| WORK REQUIRED |
In the material below, find the line that contains "[r2SCAN] orthorhombic SrNi4B" and the line that contains "[r²SCAN+D4] triclinic LiB28N28", then write out exactly those two lines and everything between them.

—————

Simulation summary

MS-B86bl run on orthorhombic HfNiSi₃Zr in Amm2 finished: DOS within ~0.2 eV of EF = 0.554 states/eV per atom
SCAN run on tetragonal AgPt₂SnSr in I4̄m2, on the lattice of SrMgPt2Sn finished: DOS within ~0.2 eV of EF = 0.458 states/eV per atom
r2SCAN run on tetragonal AuTiZn in P4mm finished: DOS within ~0.2 eV of EF = 0.535 states/eV per atom, DOS spin polarization near EF = 18.11 %, largest single-site spin moment (m_max) = 0.816 Bohr magnetons, orientationally averaged unscreened plasma frequency = 5.021 eV, ωp (basal plane) = 5.538 eV, c-axis Drude plasma frequency = 3.781 eV
HISS run on tetragonal Co₃Ga₄Mn in P4/mmm, +3% uniaxial strain along [001] finished: DOS within ~0.2 eV of EF = 0.260 states/eV per atom, DOS spin polarization near EF = -33.71 %, largest single-site spin moment (m_max) = 4.331 Bohr magnetons, strain energy = 3.030 meV/atom, uniaxial stress σ (positive in tension) = -1.867 GPa
r2SCAN run on tetragonal CaGa₄Zn₂ in I4/mmm finished: DOS within ~0.2 eV of EF = 0.273 states/eV per atom
r2SCAN+SOC run on orthorhombic ordered YIn₁.₅Al₁.₅ in Pmmm finished: DOS within ~0.2 eV of EF = 0.409 states/eV per atom
LDA (VWN) run on C54 Ge₂Ti finished: DOS within ~0.2 eV of EF = 0.372 states/eV per atom
mBEEF run on V3Ru in Cmcm, on the lattice of Ti3Ru finished: DOS within ~0.2 eV of EF = 0.697 states/eV per atom
HSE06 run on V2Ru in P-3m1 finished: DOS within ~0.2 eV of EF = 0.306 states/eV per atom, Hill-averaged shear modulus GH = 120.6 GPa, Hill-averaged Young's modulus = 314.9 GPa, elastic stiffness constant C11 = 420.6 GPa, elastic stiffness constant C12 = 181.1 GPa, elastic stiffness constant C13 = 208.2 GPa
OFR2 run on trigonal AsCuSe in P3̄m1 finished: DOS within ~0.2 eV of EF = 0.298 states/eV per atom
PBEsol run on tetragonal AlPPt₅ in P4/mmm finished: DOS within ~0.2 eV of EF = 0.146 states/eV per atom
r2SCAN+SOC run on rhombohedral Al₃Ga₂N₃P₂ in R3m finished: DOS within ~0.2 eV of EF = 0.059 states/eV per atom
WC run on cubic SrYZn₂ in Fm3̄m finished: DOS within ~0.2 eV of EF = 0.665 states/eV per atom, average Fermi velocity = 4.533 10⁵ m/s
r2SCAN+SOC run on rhombohedral ordered Sn₀.₉Si₀.₁ in R3m, +3% biaxial strain in the (0001) plane finished: DOS within ~0.2 eV of EF = 0.060 states/eV per atom
HSE06 run on cubic CMn₃Zn in Pm3̄m, -2.4% biaxial strain in the (110) plane finished: DOS within ~0.2 eV of EF = 0.117 states/eV per atom, DOS spin polarization near EF = 27.16 %, largest single-site spin moment (m_max) = 3.641 Bohr magnetons, strain energy = 13.81 meV/atom, mean in-plane stress σ∥ (positive = tensile) = -7.038 GPa [measured: unstrained CMn3Zn (Pm-3m): ordered moment 1.3 μB (powder, for Mn, 295 K, neutron diffraction)]
BEEF-vdW run on La2IrTe in R-3m finished: DOS within ~0.2 eV of EF = 0.694 states/eV per atom, average Fermi velocity = 3.855 10⁵ m/s, Hill-averaged shear modulus GH = 27.29 GPa, Hill-averaged Young's modulus = 71.15 GPa, elastic stiffness constant C11 = 95.38 GPa, elastic stiffness constant C12 = 38.39 GPa
LDA run on W2S in P4/nmm finished: DOS within ~0.2 eV of EF = 0.584 states/eV per atom
HISS run on tetragonal CuHfMoZr in P4mm finished: DOS within ~0.2 eV of EF = 0.687 states/eV per atom, average Fermi velocity = 4.745 10⁵ m/s
HISS run on rhombohedral Au₂GaSr in R3̄m finished: DOS within ~0.2 eV of EF = 0.326 states/eV per atom, average Fermi velocity = 10.25 10⁵ m/s, Hill-averaged shear modulus GH = 25.06 GPa, Hill-averaged Young's modulus = 65.80 GPa, Poisson's ratio (Hill) = 0.313, isotropic aggregate VP = 3.111 km s⁻¹
r2SCAN+SOC run on SrCuO2 in Cmcm, -2% biaxial strain in the (010) plane (remark: doubtful: a missing or small moment may come from starting with too little spin, or none) finished: DOS within ~0.2 eV of EF = 0.171 states/eV per atom
r2SCAN run on LaPtNiSi in R3m, on the lattice of LaPtNiAl finished: DOS within ~0.2 eV of EF = 0.450 states/eV per atom, average Fermi velocity = 6.022 10⁵ m/s, orientationally averaged unscreened plasma frequency = 4.942 eV, ωp (basal plane) = 5.629 eV, c-axis Drude plasma frequency = 3.146 eV, orientation-averaged ρλ product = 13.27 10⁻¹⁶ Ω m²
LDA run on hexagonal AlNSc₃ in P6₃/mmc finished: DOS within ~0.2 eV of EF = 0.817 states/eV per atom
HSE06 run on BaAgAl2Si in Imm2, on the lattice of BaMgAl2Si finished: DOS within ~0.2 eV of EF = 0.252 states/eV per atom
PBEsol run on monoclinic Ag₂Ru₄TaW in C2/m finished: DOS within ~0.2 eV of EF = 0.777 states/eV per atom, Hill-averaged shear modulus GH = 130.0 GPa, Hill-averaged Young's modulus = 336.2 GPa, Poisson's ratio (Hill) = 0.293, isotropic aggregate VP = 5.647 km s⁻¹, speed of sound (shear waves, polycrystal) = 3.055 km s⁻¹
r2SCAN-L run on hexagonal AlN₂STi₄ in P6̄m2, on the lattice of Ti4AlC2S finished: DOS within ~0.2 eV of EF = 0.559 states/eV per atom
PBEsol run on infinite-layer LaNiO₂, -2.4% biaxial strain in the (001) plane finished: DOS within ~0.2 eV of EF = 0.317 states/eV per atom, average Fermi velocity = 5.080 10⁵ m/s, largest single-site spin moment (m_max) = 0.083 Bohr magnetons, strain energy = 20.50 meV/atom, mean in-plane stress σ∥ (positive = tensile) = -10.97 GPa, DOS spin polarization near EF = -5.02 %
r2SCAN run on BaAg2Si2 in I4/mmm, +2% biaxial strain in the (110) plane finished: DOS within ~0.2 eV of EF = 0.348 states/eV per atom, strain energy = 6.910 meV/atom, mean in-plane stress σ∥ (positive = tensile) = 2.491 GPa
r2SCAN+D3(BJ)+SOC run on PdPtAgGa in I4/mmm, -1% biaxial strain in the (001) plane finished: DOS within ~0.2 eV of EF = 0.245 states/eV per atom, strain energy = 1.620 meV/atom, mean in-plane stress σ∥ (positive = tensile) = -1.710 GPa
rVV10 run on trigonal S₂Se₂Te₂Zr₃ in P3m1 finished: DOS within ~0.2 eV of EF = 0.251 states/eV per atom, Hill-averaged shear modulus GH = 19.59 GPa, Hill-averaged Young's modulus = 49.09 GPa, elastic stiffness constant C11 = 91.53 GPa, elastic stiffness constant C12 = 21.50 GPa, elastic stiffness constant C13 = 13.13 GPa
r2SCAN run on cubic Co₃Ni in Pm3̄m, at 6 GPa finished: DOS within ~0.2 eV of EF = 0.758 states/eV per atom, DOS spin polarization near EF = -68.22 %, largest single-site spin moment (m_max) = 1.947 Bohr magnetons
LDA run on hexagonal Au₂Ta in P6₃/mmc, on the lattice of TaRh2 finished: DOS within ~0.2 eV of EF = 0.544 states/eV per atom
HSE06 run on tetragonal AsHf in P4/nmm finished: DOS within ~0.2 eV of EF = 0.406 states/eV per atom, average Fermi velocity = 7.217 10⁵ m/s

Simulation summary

[r²SCAN+U] orthorhombic Ba7CuFe8As16O44 in Amm2: largest atom-resolved magnetic moment = 3.72 μ_B, magnetization = 0.00 T, FM stabilisation energy against the most favourable competing order = -167 meV per magnetic atom
[r2SCAN] monoclinic HfMoO4 in P2_1/c: largest atom-resolved magnetic moment = 0.98 μ_B, magnetization = 0.00 T, FM stabilisation energy against the most favourable competing order = -86 meV per magnetic atom
[r²SCAN+U+rVV10] triclinic CuO in P-1: largest atom-resolved magnetic moment = 0.65 μ_B, magnetization = 0.06 T, FM stabilisation energy against the most favourable competing order = -51 meV per magnetic atom [measured: CuO (C2/c): ordered moment = 0.65 μB (for Cu)]
[r²SCAN+rVV10] monoclinic HgZn38PtTe40 in Pm (remark: the magnetic order is undecided): largest atom-resolved magnetic moment = 0.50 μ_B, magnetization = 0.00 T, absolute DOS spin polarization at E_F = 0.00 %, FM stabilisation energy against the most favourable competing order = -3.2 meV per magnetic atom
[r²SCAN+U] Mn3Al2Ge3O12 garnet (remark: the magnetic order is undecided): largest atom-resolved magnetic moment = 4.38 μ_B, magnetization = 0.00 T, FM stabilisation energy against the most favourable competing order = -3 meV per magnetic atom
[r2SCAN] orthorhombic SrNi4B in Imma (remark: the magnetic order is undecided): largest atom-resolved magnetic moment = 0.52 μ_B, magnetization = 0.06 T, absolute DOS spin polarization at E_F = 41 %, FM stabilisation energy against the most favourable competing order = 2 meV per magnetic atom
[r2SCAN] orthorhombic CoPt3 in Cmmm: largest atom-resolved magnetic moment = 2.20 μ_B, magnetization = 0.54 T, absolute DOS spin polarization at E_F = 20 %, FM stabilisation energy against the most favourable competing order = 5 meV per magnetic atom [measured: CoPt3 (Cu3Au type, Pm-3m): ordered moment = 1.64 μB (for Co, atomically ordered); CoPt3 (Pm-3m): saturation magnetisation = 0.377 T]
[r²SCAN+D4] triclinic LiB28N28 in P-1 (remark: the magnetic order is undecided): largest atom-resolved magnetic moment = 0.08 μ_B, magnetization = 0.02 T
[r2SCAN] Fe5ZnB2 in I4/mcm: largest atom-resolved magnetic moment = 2.49 μ_B, magnetization = 1.68 T, absolute DOS spin polarization at E_F = 5 %, FM stabilisation energy against the most favourable competing order = 107 meV per magnetic atom
[r2SCAN] CuPdO2 in Pmmm: largest atom-resolved magnetic moment = 0.56 μ_B, magnetization = 0.00 T, absolute DOS spin polarization at E_F = 0.00 %, FM stabilisation energy against the most favourable competing order = -30 meV per magnetic atom
[HSE06] cubic Cu3WO6 in Pa-3: largest atom-resolved magnetic moment = 0.74 μ_B, magnetization = 0.00 T, FM stabilisation energy against the most favourable competing order = -5 meV per magnetic atom
[PBEsol] CoNi2OsRhIr2Pt3 in P4mm (remark: the magnetic order is undecided): largest atom-resolved magnetic moment = 1.89 μ_B, magnetization = 0.26 T, absolute DOS spin polarization at E_F = 22 %, FM stabilisation energy against the most favourable competing order = 2 meV per magnetic atom
[r²SCAN+U+rVV10] orthorhombic CuCrO4 in Cmcm: largest atom-resolved magnetic moment = 0.72 μ_B, magnetization = 0.00 T, FM stabilisation energy against the most favourable competing order = -3 meV per magnetic atom
[r²SCAN+U] orthorhombic FeOF in Pmc2_1: largest atom-resolved magnetic moment = 3.91 μ_B, magnetization = 0.00 T, FM stabilisation energy against the most favourable competing order = -187 meV per magnetic atom [measured: FeOF (tetragonal, P42/mnm): ordered moment = 4.8 μB (for Fe, neutron diffraction)]
[r²SCAN+U] monoclinic Li4Co5Ge3O16 in P2: largest atom-resolved magnetic moment = 1.04 μ_B, magnetization = 0.00 T, FM stabilisation energy against the most favourable competing order = -2 meV per magnetic atom
[r²SCAN+rVV10] monoclinic MnHf3Se7 in C2/m: largest atom-resolved magnetic moment = 4.30 μ_B, magnetization = 0.00 T, FM stabilisation energy against the most favourable competing order = -126 meV per magnetic atom
[HSE06+D3] TiCl2 in P63/mmc: largest atom-resolved magnetic moment = 1.20 μ_B, magnetization = 0.00 T
[r²SCAN+rVV10] triclinic LiCr4Tc(CO)20(C2HNF2)3(CN)F2 in P1 (remark: the magnetic order is undecided): largest atom-resolved magnetic moment = 3.01 μ_B, magnetization = 0.06 T, FM stabilisation energy against the most favourable competing order = 0.0 meV per magnetic atom
[r²SCAN+U] triclinic La12CuNi5O24 in P-1 (remark: the magnetic order is undecided): largest atom-resolved magnetic moment = 1.61 μ_B, magnetization = 0.02 T, FM stabilisation energy against the most favourable competing order = -75 meV per magnetic atom
[HSE06] orthorhombic PbCu2O3 in Pmmn: largest atom-resolved magnetic moment = 0.69 μ_B, magnetization = 0.00 T
[r²SCAN+rVV10] triclinic SnTaS3 in P-1 (remark: the magnetic order is undecided): largest atom-resolved magnetic moment = 0.09 μ_B, magnetization = 0.01 T, absolute DOS spin polarization at E_F = 3 %, FM stabilisation energy against the most favourable competing order = 1 meV per magnetic atom
[r2SCAN] Y11ThTa3TcO28 in P1: largest atom-resolved magnetic moment = 1.72 μ_B, magnetization = 0.00 T, FM stabilisation energy against the most favourable competing order = -2 meV per magnetic atom
[r²SCAN+U] monoclinic CsCu3Co4Mn2O12 in C2/m (remark: the magnetic order is undecided): largest atom-resolved magnetic moment = 2.66 μ_B, magnetization = 0.26 T, FM stabilisation energy against the most favourable competing order = 0.0 meV per magnetic atom
[r2SCAN] monoclinic MoFe17NiAs10 in P2 (remark: the magnetic order is undecided): largest atom-resolved magnetic moment = 2.95 μ_B, magnetization = 1.33 T, absolute DOS spin polarization at E_F = 24 %, FM stabilisation energy against the most favourable competing order = 0.0 meV per magnetic atom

—————

| SOLUTION BELOW |
[r2SCAN] orthorhombic SrNi4B in Imma (remark: the magnetic order is undecided): largest atom-resolved magnetic moment = 0.52 μ_B, magnetization = 0.06 T, absolute DOS spin polarization at E_F = 41 %, FM stabilisation energy against the most favourable competing order = 2 meV per magnetic atom
[r2SCAN] orthorhombic CoPt3 in Cmmm: largest atom-resolved magnetic moment = 2.20 μ_B, magnetization = 0.54 T, absolute DOS spin polarization at E_F = 20 %, FM stabilisation energy against the most favourable competing order = 5 meV per magnetic atom [measured: CoPt3 (Cu3Au type, Pm-3m): ordered moment = 1.64 μB (for Co, atomically ordered); CoPt3 (Pm-3m): saturation magnetisation = 0.377 T]
[r²SCAN+D4] triclinic LiB28N28 in P-1 (remark: the magnetic order is undecided): largest atom-resolved magnetic moment = 0.08 μ_B, magnetization = 0.02 T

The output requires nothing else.